Strom Thurmond No Longer the Longest-Serving Senator in History

Filed under: General Nonsense — Paul @ 11:34 pm

He’s been passed by Robert (Sheets) Byrd (KKK-WV), marked by a fawning AP puff piece:

WASHINGTON (AP) – Former Sen. George Smathers used to tell the story about how Robert C. Byrd had turned down a half-dozen invitations to join other senators in Florida for deep sea fishing or golf or gin rummy or tennis.

“I have never in my life played a game of cards. I have never had a golf club in my hand. I have never in life hit a tennis ball,” Byrd told the Florida Democrat, according to an interview Smathers gave to a Senate historian.

“I don’t do any of those things. I have only had to work all my life.”

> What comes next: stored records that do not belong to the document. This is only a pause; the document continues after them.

Computed values

Au4Ag4Sn (space group I4/mmm) / DFT (PBEsol) / DOS within ~0.2 eV of EF: 0.271 states/eV per atom
Ta2P3 (space group C2/m) / HSE06 hybrid DFT / DOS within ~0.2 eV of EF: 0.381 states/eV per atom
CuTi4Al5 (space group P4/mmm) / HSE06 hybrid DFT / DOS within ~0.2 eV of EF: 0.484 states/eV per atom
Ni2AuIn2 (space group P3m1), at 8 GPa / DFT-LDA / DOS within ~0.2 eV of EF: 0.489 states/eV per atom
NiAu8 (space group I4/mmm) / DFT (PBEsol) / DOS within ~0.2 eV of EF: 0.397 states/eV per atom
Mg2PtAl (space group P63/mmc) / OFR2 / DOS within ~0.2 eV of EF: 0.281 states/eV per atom
NaCl-type mercury selenide / r2SCAN meta-GGA / DOS within ~0.2 eV of EF: 0.507 states/eV per atom / average Fermi velocity: 6.120 10⁵ m/s
Au4AgGa (space group Cmmm) / DFT (PBEsol) / DOS within ~0.2 eV of EF: 0.273 states/eV per atom
CoPtNi6 (space group P-6m2) / r2SCAN+rVV10 / DOS within ~0.2 eV of EF: 1.418 states/eV per atom / spin polarization near EF: -78.97 % / maximum atom-resolved spin moment: 2.097 Bohr magnetons
PdCuSn4 (space group P4/mmm) / r2SCAN meta-GGA / DOS within ~0.2 eV of EF: 0.344 states/eV per atom / GH: 16.87 GPa / modulus of elasticity (Hill average): 47.34 GPa / c11: 100.1 GPa / c12: 80.03 GPa / c13: 63.09 GPa
Ba2Pd6SiAs (space group R-3m) / optB86b-vdW / DOS within ~0.2 eV of EF: 0.414 states/eV per atom
AgCo4 (space group I4/m) / r2SCAN meta-GGA / DOS within ~0.2 eV of EF: 0.783 states/eV per atom / spin polarization near EF: -68.70 % / maximum atom-resolved spin moment: 1.888 Bohr magnetons
IrCu5 (space group R32) / r2SCAN+rVV10 / DOS within ~0.2 eV of EF: 0.441 states/eV per atom
La2Cu4P3 (space group I-4m2) / optB86b-vdW / DOS within ~0.2 eV of EF: 0.530 states/eV per atom
D022 NbPd3 (space group I4/mmm), ε_biax = -3% in the (110) plane / DFT (PBEsol) / DOS within ~0.2 eV of EF: 0.462 states/eV per atom / average Fermi velocity: 4.553 10⁵ m/s / strain-induced change in total energy: 37.42 meV/atom / mean in-plane stress σ∥ (positive = tensile): -13.37 GPa
TiIrRhIn (space group I-4m2) / DFT (PBEsol) / DOS within ~0.2 eV of EF: 0.302 states/eV per atom / average Fermi velocity: 6.331 10⁵ m/s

After almost 48 years in the Senate, Byrd is still working. On Monday, the West Virginia Democrat passes the late GOP Sen. Strom Thurmond of South Carolina as the longest serving senator in history.

And Byrd is not finished.

No, he has to continue to amass his self-named pork collection. This is a man with more buildings named after him than a banana republic dictator:

The Robert C. Byrd Honors Scholarship Program
The Robert C. Byrd High School
The Robert C. Byrd Institute
The Robert C. Byrd National Technology Transfer Center
The Robert C. Byrd Center for Rural Health
The Robert C. Byrd Lock and Dam
The Robert C. Byrd Health Sciences Center

This list barely scratches the surface. Ann Coulter did more extensive research, as published on page 124 of “How to Talk to a Liberal (If You Must)”:

At a Senate Budget Committee hearing last week (2/7/02), Sen. Robert Byrd, who was named after a bridge in West Virginia, viciously attacked Treasury Secretary Paul O’Neill for having made a success of himself. Claiming to speak for worthless layabouts, Byrd snippily informed O’Neill: “They’re not CEOs of multibillion-dollar corporations. … In time of need, they come to us, the people come to us.”

Evidently what the people-in-need are asking for is a lot of federal projects named after Senator Byrd.

Some items funded by taxpayers — but still somehow named after “Robert C. Byrd” — are: The Robert C. Byrd Highway; the Robert C. Byrd Locks and Dam; the Robert C. Byrd Institute; the Robert C. Byrd Life Long Learning Center; the Robert C. Byrd Honors Scholarship Program; the Robert C. Byrd Green Bank Telescope; the Robert C. Byrd Institute for Advanced Flexible Manufacturing; the Robert C. Byrd Federal Courthouse; the Robert C. Byrd Health Sciences Center; the Robert C. Byrd Academic and Technology Center; the Robert C. Byrd United Technical Center; the Robert C. Byrd Federal Building; the Robert C. Byrd Drive; the Robert C. Byrd Hilltop Office Complex; the Robert C. Byrd Library; the Robert C. Byrd Learning Resource Center; the Robert C. Byrd Rural Health Center.

And then it got late, and I had to stop researching. But it appears that every slab of concrete in West Virginia is named after Bob Byrd.

If West Virginia fielded a Major League Baseball franchise, you can bet the stadium would be named “Robert C. Byrd Field at Robert C. Byrd Stadium.”

Apparently that’s what 48 years in the Senate gets you: memorial cornerstones set up long before you pass from this world.